The witches or weird sisters seem woefully underused. Gossamer clad and unworldly the three aerial performers perfectly conjure up the supernatural aspects of Macbeth. Clambering up the unnatural trees, their eerie voices are projected through the theatre bringing a real sense of magic. The supernatural themes also work well when the ghost of Banquo appears in a haze of ghostly phosphorescence.

There is an interesting emphasis on the lost children of war and conquest. Lady Macbeth, wonderfully played by Kirsty Besterman is lithe and bristling with animal energy which if not turned to suckling her young will then create a fertile ground for political ambition. As she descends into madness, her casket is opened to reveal the poignant tiny babygros of thwarted motherhood. Baby heads are worn by soldiers to warn of the impending massacre. Gruesome scenes include slaughtered babies, concealed in plastic shopping bags being casually dropped at the feet of Lady Macduff. The futility of war is perfectly summed up by the wretched shock of Macduff as he asks, “All my pretty ones? Did you say all?…In one fell swoop?”

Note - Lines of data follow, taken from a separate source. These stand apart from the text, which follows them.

Computed values

Zn4GeO6 (space group I-42d), temperature: 300, bands: hse06, carriers: electrons, doping: 19 by r2SCAN's bands fitted to HSE06's (without spin-orbit coupling) => HSE06 energy gap E_g of the underlying band structure 3.29 eV
Rb2LiSb (space group P63/mmc), temperature: 600, bands: hse06, carriers: holes, doping: 19 by r2SCAN's bands fitted to HSE06's (without spin-orbit coupling) => HSE06 energy gap E_g of the underlying band structure 1.27 eV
Formula	Space group	Functional	Remark	Formation energy per atom [eV/atom]
tetragonal SrNi4Ga2	I4/mcm	DFT-PBEsol	-	-0.3
tetragonal TaV3O10	P-4m2	rVV10	-	-2.5
tetragonal SnCd2HgSe4	I-4	PET-MAD-S 1.6 (machine-learned potential)	-	-0.4
monoclinic LaY5N6	C2/m	BLYP	doubtful: it includes the strain energy of another functional's geometry	-1.7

The cast are strong and seem at home with this production, however the style in which the dialogue is delivered may be in tune with this production, but it loses a lot of the drama and poetry of the original. Equally for a production at least partially aimed at a young student audience the cuts made here may confuse. Certainly my daughter was very aware of certain speeches she was learning at school which were missing. Perhaps it is a mistake to assume that young people who can spend hours sat in front of an Xbox cannot cope with 3 hours plus in a theatre. This may be one instance where “to beguile the time, look like the time” is slightly out of time.